According to the source text on prison recidivism, what share of prisoners are rearrested within three years of their release?

**SOURCE TEXT:**
----------------

Prison Recidivism

16 Feb 2019

The American prison population is large, to say the least. If the two million people lived in one city, it would rank as America’s fifth most populous metropolis, just behind Houston.¹ Each year, approximately 600,000 people, a population approaching that of Portland, are released back into the community.² Recidivism, the term used for ex-offenders who are re-incarcerated after release, is an important factor in understanding how the prison population remains so large. Within three years of their release, two out of three prisoners are rearrested.³ My third project for the Metis Data Science Bootcamp, discussed at length below, attempts to use supervised learning algorithms to shed some light on the main factors contributing to recidivism.

----------------

**STORED DATA:**
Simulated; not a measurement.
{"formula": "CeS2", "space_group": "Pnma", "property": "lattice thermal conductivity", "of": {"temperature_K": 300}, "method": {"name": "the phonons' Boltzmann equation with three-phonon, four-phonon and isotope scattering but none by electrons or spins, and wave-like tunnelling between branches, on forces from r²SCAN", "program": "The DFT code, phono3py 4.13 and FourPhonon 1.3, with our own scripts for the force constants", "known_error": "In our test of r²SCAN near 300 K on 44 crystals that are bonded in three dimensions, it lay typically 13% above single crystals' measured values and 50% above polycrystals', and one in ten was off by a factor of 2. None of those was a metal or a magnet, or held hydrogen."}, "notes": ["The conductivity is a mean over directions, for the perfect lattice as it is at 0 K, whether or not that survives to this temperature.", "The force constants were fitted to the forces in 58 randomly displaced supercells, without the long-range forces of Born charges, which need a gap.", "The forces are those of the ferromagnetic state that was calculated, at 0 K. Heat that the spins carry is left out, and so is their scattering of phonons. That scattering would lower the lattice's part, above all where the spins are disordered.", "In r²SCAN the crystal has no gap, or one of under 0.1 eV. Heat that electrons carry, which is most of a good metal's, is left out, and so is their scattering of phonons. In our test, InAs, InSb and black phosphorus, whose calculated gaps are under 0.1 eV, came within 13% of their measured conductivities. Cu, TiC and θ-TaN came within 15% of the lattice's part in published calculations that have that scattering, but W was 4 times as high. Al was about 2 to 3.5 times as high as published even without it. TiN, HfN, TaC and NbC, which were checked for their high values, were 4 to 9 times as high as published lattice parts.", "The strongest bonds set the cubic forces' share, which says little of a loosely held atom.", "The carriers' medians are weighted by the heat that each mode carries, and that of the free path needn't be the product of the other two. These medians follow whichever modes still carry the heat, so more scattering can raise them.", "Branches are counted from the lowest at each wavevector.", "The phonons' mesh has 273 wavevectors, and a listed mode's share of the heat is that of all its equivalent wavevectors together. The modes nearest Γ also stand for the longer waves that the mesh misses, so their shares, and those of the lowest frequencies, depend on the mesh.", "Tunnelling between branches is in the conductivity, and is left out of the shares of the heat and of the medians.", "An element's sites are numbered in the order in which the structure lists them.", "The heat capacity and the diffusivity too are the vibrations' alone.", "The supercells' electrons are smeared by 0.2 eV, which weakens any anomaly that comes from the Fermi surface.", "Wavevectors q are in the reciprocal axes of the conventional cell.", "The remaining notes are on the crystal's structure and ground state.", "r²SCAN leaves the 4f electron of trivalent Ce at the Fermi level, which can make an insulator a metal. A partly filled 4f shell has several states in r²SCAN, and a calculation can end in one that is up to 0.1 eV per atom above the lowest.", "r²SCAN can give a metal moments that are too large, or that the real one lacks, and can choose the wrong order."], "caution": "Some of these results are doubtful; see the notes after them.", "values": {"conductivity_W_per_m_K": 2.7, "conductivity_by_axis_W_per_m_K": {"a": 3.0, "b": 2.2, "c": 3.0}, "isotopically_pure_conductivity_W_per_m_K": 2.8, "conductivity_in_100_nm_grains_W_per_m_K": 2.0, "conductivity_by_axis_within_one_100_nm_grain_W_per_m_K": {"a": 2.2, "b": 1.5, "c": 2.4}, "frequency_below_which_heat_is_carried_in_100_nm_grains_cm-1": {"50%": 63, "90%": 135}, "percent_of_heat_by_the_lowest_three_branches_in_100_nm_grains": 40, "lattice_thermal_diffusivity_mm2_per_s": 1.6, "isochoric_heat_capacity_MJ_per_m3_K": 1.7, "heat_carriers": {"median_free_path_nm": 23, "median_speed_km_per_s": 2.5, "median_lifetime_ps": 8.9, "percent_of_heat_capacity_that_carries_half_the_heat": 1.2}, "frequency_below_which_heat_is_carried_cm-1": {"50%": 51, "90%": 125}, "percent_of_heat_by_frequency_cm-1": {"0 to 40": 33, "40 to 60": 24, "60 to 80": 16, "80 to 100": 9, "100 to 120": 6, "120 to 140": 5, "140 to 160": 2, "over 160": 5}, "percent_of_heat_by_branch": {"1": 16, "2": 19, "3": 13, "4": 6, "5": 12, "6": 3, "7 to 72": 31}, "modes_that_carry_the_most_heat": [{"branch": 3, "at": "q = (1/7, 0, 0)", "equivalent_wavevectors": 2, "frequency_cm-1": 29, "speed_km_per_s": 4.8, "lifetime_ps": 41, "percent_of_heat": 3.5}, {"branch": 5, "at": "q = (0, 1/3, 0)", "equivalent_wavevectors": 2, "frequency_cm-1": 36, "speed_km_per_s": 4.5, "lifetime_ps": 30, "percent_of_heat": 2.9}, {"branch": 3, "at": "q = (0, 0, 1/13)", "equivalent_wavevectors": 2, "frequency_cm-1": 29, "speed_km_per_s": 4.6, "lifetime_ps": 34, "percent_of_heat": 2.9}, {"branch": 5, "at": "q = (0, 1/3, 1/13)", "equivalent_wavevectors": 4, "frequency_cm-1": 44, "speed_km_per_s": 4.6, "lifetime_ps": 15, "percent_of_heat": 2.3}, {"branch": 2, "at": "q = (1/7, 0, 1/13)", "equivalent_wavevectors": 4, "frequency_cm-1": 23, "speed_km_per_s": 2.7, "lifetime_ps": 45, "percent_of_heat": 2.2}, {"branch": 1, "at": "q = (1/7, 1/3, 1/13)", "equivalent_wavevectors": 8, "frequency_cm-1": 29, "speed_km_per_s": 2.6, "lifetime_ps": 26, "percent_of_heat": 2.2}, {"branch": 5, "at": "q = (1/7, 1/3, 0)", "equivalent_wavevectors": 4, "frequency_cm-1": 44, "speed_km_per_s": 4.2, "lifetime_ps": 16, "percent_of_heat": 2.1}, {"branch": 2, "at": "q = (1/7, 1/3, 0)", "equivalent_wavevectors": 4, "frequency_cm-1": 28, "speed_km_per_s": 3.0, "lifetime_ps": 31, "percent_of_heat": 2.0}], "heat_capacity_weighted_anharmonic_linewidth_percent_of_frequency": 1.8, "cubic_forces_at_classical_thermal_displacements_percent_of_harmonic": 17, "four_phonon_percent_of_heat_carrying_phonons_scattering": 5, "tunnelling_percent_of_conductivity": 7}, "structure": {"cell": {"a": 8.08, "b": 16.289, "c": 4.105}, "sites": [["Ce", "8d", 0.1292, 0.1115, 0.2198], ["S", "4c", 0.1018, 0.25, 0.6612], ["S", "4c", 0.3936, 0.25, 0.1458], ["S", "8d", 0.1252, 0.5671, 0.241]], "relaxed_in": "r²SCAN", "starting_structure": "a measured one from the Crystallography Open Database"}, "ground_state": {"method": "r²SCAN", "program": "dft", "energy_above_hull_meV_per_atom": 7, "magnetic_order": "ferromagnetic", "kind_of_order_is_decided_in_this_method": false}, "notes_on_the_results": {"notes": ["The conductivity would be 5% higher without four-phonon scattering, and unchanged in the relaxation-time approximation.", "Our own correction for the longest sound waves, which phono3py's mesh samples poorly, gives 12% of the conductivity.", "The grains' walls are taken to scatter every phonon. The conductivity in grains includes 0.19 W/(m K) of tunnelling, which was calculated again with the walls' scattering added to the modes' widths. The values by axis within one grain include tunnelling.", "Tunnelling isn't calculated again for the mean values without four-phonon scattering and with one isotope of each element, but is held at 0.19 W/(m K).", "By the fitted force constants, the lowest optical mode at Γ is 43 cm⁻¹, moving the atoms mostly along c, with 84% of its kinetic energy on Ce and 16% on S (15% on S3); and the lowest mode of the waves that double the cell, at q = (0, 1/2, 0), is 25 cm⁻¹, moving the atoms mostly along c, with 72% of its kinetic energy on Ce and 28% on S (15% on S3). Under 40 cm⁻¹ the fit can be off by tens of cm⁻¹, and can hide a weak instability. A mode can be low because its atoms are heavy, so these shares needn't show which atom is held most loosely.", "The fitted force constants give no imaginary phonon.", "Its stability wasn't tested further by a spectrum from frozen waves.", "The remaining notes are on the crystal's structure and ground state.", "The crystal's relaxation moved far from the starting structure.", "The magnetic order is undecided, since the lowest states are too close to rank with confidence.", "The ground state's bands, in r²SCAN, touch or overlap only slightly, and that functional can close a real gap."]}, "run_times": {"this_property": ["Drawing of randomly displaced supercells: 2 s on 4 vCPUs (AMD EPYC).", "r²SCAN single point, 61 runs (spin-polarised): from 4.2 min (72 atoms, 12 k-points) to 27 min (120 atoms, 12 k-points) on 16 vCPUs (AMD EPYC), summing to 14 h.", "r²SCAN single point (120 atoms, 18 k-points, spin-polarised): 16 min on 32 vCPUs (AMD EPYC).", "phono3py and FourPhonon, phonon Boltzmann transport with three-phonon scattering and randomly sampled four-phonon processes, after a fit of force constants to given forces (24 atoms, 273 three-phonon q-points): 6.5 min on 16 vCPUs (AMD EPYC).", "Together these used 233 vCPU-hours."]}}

----------------

**ANSWER TO THE PROBLEM:**
Two out of three.